Bugsy

Bugsy

Barry Levinson (1991)

Benjamin ‘Bugsy’ Siegel (1906-1947), according to Wikipedia, ‘was involved with the Genovese crime family.  Because of his notoriously quick and violent temper, the ruthless Siegel became one of the most infamous and feared gangsters of his day.  Along the way, he became one of the first page-one “celebrity” gangsters. Siegel was also a major driving force behind large-scale development of the Las Vegas Valley’.  I enjoyed Bugsy when I first saw it (on video – I guess in the mid-1990s) but – in a bad week for struggling (Polisse) or failing (Cosmopolis) to stay the course – I gave up after less than an hour at this BFI screening.  I might have engaged with the film more if I hadn’t been feeling ropy (prelude to a migraine).  Even so, I could see and hear things I didn’t like.  Bugsy looks stylish and moves fluently; the connections between the mob and Hollywood in the late 1930s and early 1940s, as well as the creation of Las Vegas, should be an interesting subject; and James Toback’s script is very clever.  Too clever, though:  the brilliant dialogue has a self-admiring edge; the ironic patterning between and within scenes – in the way Barry Levinson stages them, at any rate – is irritating in its neatness.

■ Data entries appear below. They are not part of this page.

DFT results

amorphous Ga-Zn-O with Ga:Zn = 5:1, Ga atom (neighbours O at 1.90, 1.95, 1.96, 2.00, 2.02 and 2.05 Å; nearest metal Ga at 2.78 Å; 4.7 Å from the defect) at an O vacancy holding one H (charge 0; as H on metal; the missing O was bonded to 3 Ga; nearest metals Ga at 1.6 Å, Ga at 1.8 Å, Ga at 2.3 Å, Ga at 3.4 Å and Ga at 3.5 Å)
functional: HSE06 on r2SCAN geometries
remark: a learned potential made the glass; this form is never the stable one in HSE06
s-projected atomic spin population (PAW sphere): 0.003 electrons
p-orbital spin population in the atom's PAW sphere: 0.003 electrons
d contribution to the atomic spin moment inside the PAW sphere: 0.001 electrons

amorphous In-Ga-O with In:Ga = 1:5, Ga atom (neighbours O at 1.90, 1.92, 1.94, 1.95 and 2.02 Å; H at 2.07 Å; nearest metal Ga at 2.90 Å; 2.07 Å from the defect) at interstitial H (charge 0; as H on metal; nearest metals Ga at 2.1 Å, Ga at 2.1 Å, Ga at 2.6 Å, Ga at 3.0 Å and Ga at 3.1 Å)
functional: LAK on r2SCAN geometries
remark: a learned potential made the glass; this form is never the stable one in HSE06
s-projected atomic spin population (PAW sphere): -0.007 electrons
p-orbital spin population in the atom's PAW sphere: -0.001 electrons
d contribution to the atomic spin moment inside the PAW sphere: 0.012 electrons

amorphous Ga-Zn-O with Ga:Zn = 1:1, Ga atom (neighbours O at 1.87, 1.89, 1.91, 1.96 and 2.14 Å; nearest metal Zn at 2.78 Å; 4.55 Å from the defect) at an O vacancy (charge +1; the missing O was bonded to 1 Ga and 3 Zn; nearest metals Ga at 1.9 Å, Zn at 2.5 Å, Zn at 2.6 Å, Zn at 2.7 Å and Ga at 3.6 Å)
functional: DFT-r2SCAN
remark: a learned potential made the glass; this form is never the stable one in HSE06
s-projected atomic spin population (PAW sphere): 0.004 electrons
p-orbital spin population in the atom's PAW sphere: 0.004 electrons
d contribution to the atomic spin moment inside the PAW sphere: 0.002 electrons

amorphous Ga-Zn-O with Ga:Zn = 1:5, Zn atom (neighbours O at 1.90, 1.94, 2.04 and 2.16 Å; nearest metal Zn at 3.15 Å; 5.84 Å from the defect) at an O vacancy holding one H (charge 0; as H on metal; the missing O was bonded to 5 Zn; nearest metals Zn at 2.0 Å, Zn at 2.2 Å, Zn at 2.2 Å, Zn at 2.4 Å and Zn at 2.4 Å)
functional: HSE06 on r2SCAN geometries
remark: a learned potential made the glass; it may ionize in a larger cell; this form is never the stable one in HSE06
s-projected atomic spin population (PAW sphere): 0.005 electrons
p-orbital spin population in the atom's PAW sphere: 0.002 electrons
d contribution to the atomic spin moment inside the PAW sphere: 0.001 electrons

amorphous In-Ga-O with In:Ga = 1:2, H atom (neighbours Ga at 1.61 Å (which has 4 O), In at 2.11 Å (3 O); nearest O at 2.44 and 2.56 Å) at an O vacancy holding one H (charge 0; as H on metal; the missing O was bonded to 1 In and 3 Ga; nearest metals Ga at 2.1 Å, In at 2.1 Å, Ga at 2.3 Å, Ga at 2.4 Å and Ga at 3.3 Å)
functional: HSE06 on r2SCAN geometries
remark: a learned potential made the glass; this form is never the stable one in HSE06
s-projected atomic spin population (PAW sphere): 0.016 electrons

amorphous In-Ga-Zn-O (In:Ga:Zn = 5:1:6), Zn atom (neighbours O at 1.90, 1.98 and 2.00 Å; nearest metal Zn at 2.80 Å; 1.89 Å from the defect) with the most spin in its sphere at an O vacancy holding one H (charge 0; as H on metal; the missing O was bonded to 1 In and 3 Zn; nearest metals Zn at 1.9 Å, Zn at 2.0 Å, In at 2.2 Å, Zn at 2.2 Å and Zn at 3.1 Å)
functional: DFT-r2SCAN
remark: a learned potential made the glass; it may ionize in a larger cell; this form is never the stable one in HSE06
s-projected atomic spin population (PAW sphere): 0.054 electrons
p-orbital spin population in the atom's PAW sphere: 0.042 electrons
d contribution to the atomic spin moment inside the PAW sphere: 0.006 electrons

Ga2O3 (amorphous), Ga atom (neighbours O at 1.86, 1.87, 1.91 and 1.92 Å; nearest metal Ga at 2.78 Å; 1.9 Å from the defect) at an O vacancy (charge +1; the missing O was bonded to 3 Ga; nearest metals Ga at 1.7 Å, Ga at 1.9 Å, Ga at 2.1 Å, Ga at 3.0 Å and Ga at 3.5 Å)
functional: LAK on r2SCAN geometries
remark: a learned potential made the glass; this form is never the stable one in HSE06
s-projected atomic spin population (PAW sphere): 0.015 electrons
p-orbital spin population in the atom's PAW sphere: 0.017 electrons
d contribution to the atomic spin moment inside the PAW sphere: 0.010 electrons

low-density a-InGaZnO4 model with ρ = 4.75 g·cm⁻³, Ga atom (neighbours O at 1.80, 1.83, 1.89 and 1.91 Å; nearest metal Zn at 3.04 Å; 2.96 Å from the defect) at interstitial H (charge 0; as H on metal; nearest metals In at 1.8 Å, Ga at 3.0 Å, Ga at 3.6 Å, Zn at 3.6 Å and Zn at 4.3 Å)
functional: DFT-r2SCAN
remark: a learned potential made the glass; the structure isn't a minimum in HSE06; this form is never the stable one in HSE06
s-projected atomic spin population (PAW sphere): -0.002 electrons
p-orbital spin population in the atom's PAW sphere: -0.002 electrons
d contribution to the atomic spin moment inside the PAW sphere: 0.001 electrons

amorphous In-Ga-Zn-O (In:Ga:Zn = 1:1:4), Ga atom (neighbours O at 1.83, 1.83 and 1.87 Å; nearest metal Zn at 2.88 Å; 1.66 Å from the defect) with the most spin in its sphere at an O vacancy (charge +1; the missing O was bonded to 1 Ga and 2 Zn; nearest metals Ga at 1.7 Å, Zn at 1.9 Å, Zn at 2.8 Å, Ga at 3.3 Å and Zn at 3.4 Å)
functional: LAK on r2SCAN geometries
remark: a learned potential made the glass; this form is never the stable one in HSE06
s-projected atomic spin population (PAW sphere): 0.067 electrons
p-orbital spin population in the atom's PAW sphere: 0.090 electrons
d contribution to the atomic spin moment inside the PAW sphere: 0.009 electrons

amorphous Ga-Zn-O with Ga:Zn = 1:2, Zn atom (neighbours O at 1.92, 1.97, 2.04 and 2.05 Å; nearest metal Zn at 2.87 Å; 4.65 Å from the defect) at an O vacancy (charge +1; the missing O was bonded to 2 Ga and 2 Zn; nearest metals Zn at 1.7 Å, Ga at 1.8 Å, Ga at 2.2 Å, Zn at 2.9 Å and Ga at 3.6 Å)
functional: HSE06 on r2SCAN geometries
remark: a learned potential made the glass; this form is never the stable one in HSE06
s-projected atomic spin population (PAW sphere): 0.003 electrons
p-orbital spin population in the atom's PAW sphere: 0.003 electrons
d contribution to the atomic spin moment inside the PAW sphere: 0.001 electrons

amorphous In-Ga-Zn oxide (In:Ga:Zn = 1:2:1), In atom (neighbours O at 2.12, 2.15, 2.17 and 2.27 Å; nearest metal Zn at 3.16 Å; 1.84 Å from the defect) with the most spin in its sphere at an O vacancy (charge +1; the missing O was bonded to 1 In and 2 Zn; nearest metals Zn at 1.8 Å, In at 1.8 Å, Zn at 1.9 Å, Ga at 3.5 Å and Ga at 3.7 Å)
functional: DFT-r2SCAN
remark: a learned potential made the glass; this form is never the stable one in HSE06
s-projected atomic spin population (PAW sphere): 0.134 electrons
p-orbital spin population in the atom's PAW sphere: 0.068 electrons
d contribution to the atomic spin moment inside the PAW sphere: 0.006 electrons

amorphous In-Ga-O with In:Ga = 1:1, Ga atom (neighbours O at 1.81, 1.83 and 1.83 Å; nearest metal Ga at 2.73 Å; 1.77 Å from the defect) at an O vacancy (charge +1; the missing O was bonded to 1 In and 2 Ga; nearest metals Ga at 1.7 Å, Ga at 1.8 Å, In at 2.5 Å, In at 3.5 Å and In at 3.8 Å)
functional: LAK on r2SCAN geometries
remark: a learned potential made the glass; this form is never the stable one in HSE06
s-projected atomic spin population (PAW sphere): 0.028 electrons
p-orbital spin population in the atom's PAW sphere: 0.065 electrons
d contribution to the atomic spin moment inside the PAW sphere: 0.017 electrons

amorphous In-Ga-Zn-O (In:Ga:Zn = 1:3:2), In atom (neighbours O at 2.09, 2.10, 2.12, 2.20 and 2.33 Å; nearest metal Zn at 2.90 Å; 4.74 Å from the defect) at an O vacancy (charge +1; the missing O was bonded to 2 Ga and 1 Zn; nearest metals Ga at 1.6 Å, Zn at 1.9 Å, Ga at 2.5 Å, Ga at 3.0 Å and In at 3.5 Å)
functional: HSE06 on r2SCAN geometries
remark: a learned potential made the glass; it may ionize in a larger cell; this form is never the stable one in HSE06
s-projected atomic spin population (PAW sphere): 0.012 electrons
p-orbital spin population in the atom's PAW sphere: 0.004 electrons
d contribution to the atomic spin moment inside the PAW sphere: 0.001 electrons

amorphous In-Ga-Zn oxide (In:Ga:Zn = 5:1:3), In atom (neighbours O at 2.05, 2.08, 2.11, 2.17 and 2.26 Å; nearest metal Zn at 3.23 Å; 4.68 Å from the defect) at an O vacancy (charge +1; the missing O was bonded to 1 In, 1 Ga and 1 Zn; nearest metals Ga at 1.6 Å, Zn at 1.7 Å, In at 2.3 Å, Zn at 3.4 Å and In at 3.5 Å)
functional: HSE06 on r2SCAN geometries
remark: a learned potential made the glass; it may ionize in a larger cell; this form is never the stable one in HSE06
s-projected atomic spin population (PAW sphere): 0.004 electrons
p-orbital spin population in the atom's PAW sphere: 0.004 electrons
d contribution to the atomic spin moment inside the PAW sphere: 0.001 electrons

amorphous In-Ga-Zn-O (In:Ga:Zn = 2:1:2), In atom (neighbours O at 2.08, 2.12, 2.16, 2.16 and 2.22 Å; nearest metal Zn at 3.03 Å; 3.17 Å from the defect) at interstitial H (charge 0; as H on metal; nearest metals Zn at 1.7 Å, In at 2.0 Å, Zn at 3.1 Å, In at 3.2 Å and Ga at 3.3 Å)
functional: LAK on r2SCAN geometries
remark: a learned potential made the glass; the structure isn't a minimum in HSE06; this form is never the stable one in HSE06
s-projected atomic spin population (PAW sphere): -0.003 electrons
p-orbital spin population in the atom's PAW sphere: -0.003 electrons
d contribution to the atomic spin moment inside the PAW sphere: 0.000 electrons

amorphous In-Zn oxide (In:Zn = 5:1), O atom (neighbours In at 2.10 Å (which has 5 O), In at 2.12 Å (5 O), In at 2.15 Å (6 O); 2.96 Å from the defect) at an O vacancy (charge +1; the missing O was bonded to 3 In; nearest metals In at 1.9 Å, In at 2.0 Å, In at 2.1 Å, In at 3.5 Å and In at 3.8 Å)
functional: DFT-r2SCAN
remark: a learned potential made the glass; it may ionize in a larger cell; this form is never the stable one in HSE06
s-projected atomic spin population (PAW sphere): 0.004 electrons
p-orbital spin population in the atom's PAW sphere: 0.042 electrons

amorphous In-Zn oxide (In:Zn = 1:2), O atom (neighbours Zn at 1.92 Å (which has 4 O), Zn at 1.99 Å (4 O), Zn at 2.11 Å (4 O), In at 2.12 Å (4 O); 2.94 Å from the defect) at an O vacancy (charge +1; the missing O was bonded to 1 In and 3 Zn; nearest metals In at 2.2 Å, Zn at 2.4 Å, Zn at 2.5 Å, Zn at 2.6 Å and Zn at 3.3 Å)
functional: LAK on r2SCAN geometries
remark: a learned potential made the glass; the structure isn't a minimum in HSE06; it may ionize in a larger cell; this form is never the stable one in HSE06
s-projected atomic spin population (PAW sphere): 0.007 electrons
p-orbital spin population in the atom's PAW sphere: 0.080 electrons

amorphous Ga-Zn oxide (Ga:Zn = 2:1), Zn atom (neighbours O at 1.89, 1.92, 2.13 and 2.14 Å; H at 1.93 Å; nearest metal Ga at 2.88 Å; 1.93 Å from the defect) at interstitial H (charge 0; as H on metal; nearest metals Zn at 1.8 Å, Zn at 1.9 Å, Zn at 2.8 Å, Zn at 3.1 Å and Ga at 3.3 Å)
functional: HSE06 on r2SCAN geometries
remark: a learned potential made the glass; this form is never the stable one in HSE06
s-projected atomic spin population (PAW sphere): -0.009 electrons
p-orbital spin population in the atom's PAW sphere: 0.000 electrons
d contribution to the atomic spin moment inside the PAW sphere: 0.029 electrons

amorphous In-Ga-Zn-O (In:Ga:Zn = 1:3:6), Ga atom (neighbours O at 1.79, 1.82, 1.86 and 1.89 Å; nearest metal Zn at 2.78 Å; 2.76 Å from the defect) at interstitial H (charge 0; as H on metal; nearest metals Zn at 1.8 Å, Ga at 2.8 Å, Zn at 2.9 Å, Zn at 3.0 Å and Zn at 3.2 Å)
functional: DFT-r2SCAN
remark: a learned potential made the glass; the structure isn't a minimum in HSE06; this form is never the stable one in HSE06
s-projected atomic spin population (PAW sphere): -0.001 electrons
p-orbital spin population in the atom's PAW sphere: -0.002 electrons
d contribution to the atomic spin moment inside the PAW sphere: -0.001 electrons

amorphous In-Zn-O with In:Zn = 1:3, O atom (neighbours Zn at 1.94 Å (which has 3 O), Zn at 2.07 Å (4 O), In at 2.12 Å (5 O), In at 2.22 Å (6 O); 2.93 Å from the defect) at an O vacancy (charge +1; the missing O was bonded to 1 In and 3 Zn; nearest metals Zn at 1.8 Å, Zn at 2.0 Å, Zn at 2.4 Å, In at 2.6 Å and Zn at 3.1 Å)
functional: LAK on r2SCAN geometries
remark: a learned potential made the glass; it may ionize in a larger cell; this form is never the stable one in HSE06
s-projected atomic spin population (PAW sphere): 0.005 electrons
p-orbital spin population in the atom's PAW sphere: 0.036 electrons

amorphous In-Ga-Zn-O (In:Ga:Zn = 4:1:1), O atom (neighbours In at 2.12 Å (which has 5 O), In at 2.17 Å (6 O), In at 2.23 Å (5 O), In at 2.24 Å (6 O); 2.74 Å from the defect) at an O vacancy (charge +1; the missing O was bonded to 4 In; nearest metals In at 2.2 Å, In at 2.2 Å, In at 2.3 Å, In at 2.7 Å and In at 3.8 Å)
functional: DFT-r2SCAN
remark: a learned potential made the glass; it may ionize in a larger cell; this form is never the stable one in HSE06
s-projected atomic spin population (PAW sphere): 0.009 electrons
p-orbital spin population in the atom's PAW sphere: 0.046 electrons

amorphous In-Ga-Zn oxide (In:Ga:Zn = 2:3:1), In atom (neighbours O at 2.12, 2.14, 2.23 and 2.36 Å; H at 2.03 Å; nearest metal Ga at 2.90 Å; 1.84 Å from the defect) at an O vacancy holding one H (charge 0; as H on metal; the missing O was bonded to 1 In and 2 Ga; nearest metals In at 1.8 Å, Ga at 1.9 Å, Ga at 2.4 Å, Zn at 2.8 Å and In at 3.0 Å)
functional: HSE06 on r2SCAN geometries
remark: a learned potential made the glass; this form is never the stable one in HSE06
s-projected atomic spin population (PAW sphere): 0.040 electrons
p-orbital spin population in the atom's PAW sphere: 0.028 electrons
d contribution to the atomic spin moment inside the PAW sphere: 0.011 electrons

amorphous In-Ga-Zn-O (In:Ga:Zn = 10:1:1), In atom (neighbours O at 2.08, 2.09, 2.14, 2.26 and 2.28 Å; nearest metal In at 3.20 Å; 2.19 Å from the defect) at an O vacancy (charge +1; the missing O was bonded to 4 In; nearest metals In at 2.2 Å, In at 2.2 Å, In at 2.3 Å, In at 2.3 Å and In at 3.4 Å)
functional: HSE06 on r2SCAN geometries
remark: a learned potential made the glass; it may ionize in a larger cell; this form is never the stable one in HSE06
s-projected atomic spin population (PAW sphere): 0.016 electrons
p-orbital spin population in the atom's PAW sphere: 0.014 electrons
d contribution to the atomic spin moment inside the PAW sphere: 0.005 electrons

amorphous In-Zn oxide (In:Zn = 1:1), In atom (neighbours O at 2.07, 2.11, 2.16, 2.16 and 2.25 Å; nearest metal Zn at 2.91 Å; 5.29 Å from the defect) at an O vacancy (charge +1; the missing O was bonded to 2 In and 3 Zn; nearest metals Zn at 1.9 Å, In at 2.2 Å, Zn at 2.4 Å, Zn at 2.6 Å and In at 2.6 Å)
functional: DFT-r2SCAN
remark: a learned potential made the glass; it may ionize in a larger cell; this form is never the stable one in HSE06
s-projected atomic spin population (PAW sphere): 0.003 electrons
p-orbital spin population in the atom's PAW sphere: 0.002 electrons
d contribution to the atomic spin moment inside the PAW sphere: 0.001 electrons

Bugsy (Warren Beatty) not only hates being called by his entomological nickname but is pedantically correct in the use of language:  he explains to an interlocutor the difference between ‘disinterested’ and ‘uninterested’ (the interlocutor is likely to be the latter when it comes to the use of words).  The dapper Bugsy is shown a selection of shirts at a gent’s outfitters.  A few screen minutes later he’s accusing one of his criminal associates of robbing him.  ‘D’you want the shirt off my back?  I’ll give you the shirt off my back!’ he yells, before removing the wrapping from one of the garments he bought earlier, and shooting the man dead.  Blood stains the pristine white shirt.   In a later sequence, Bugsy rants at another hood, at high volume and great length, until the latter gets out of the house as quickly as possible.   Bugsy’s lover, the actress-starlet Virginia Hill (Annette Bening), watches in horror from the staircase.   Then, when the man’s gone, she comes down and goes over to Bugsy and they make love:  the anger that shocked her also turns her on.  The first meeting between the couple, on a Hollywood sound stage, is electrifying, thanks largely to the wit of Annette Bening’s voice (its effortless range immediately takes you by surprise) and movement.   Some people think this is Warren Beatty’s best performance but I can’t see why.    The cast also includes Harvey Keitel, Ben Kingsley, Joe Mantegna (as George Raft) and Elliott Gould.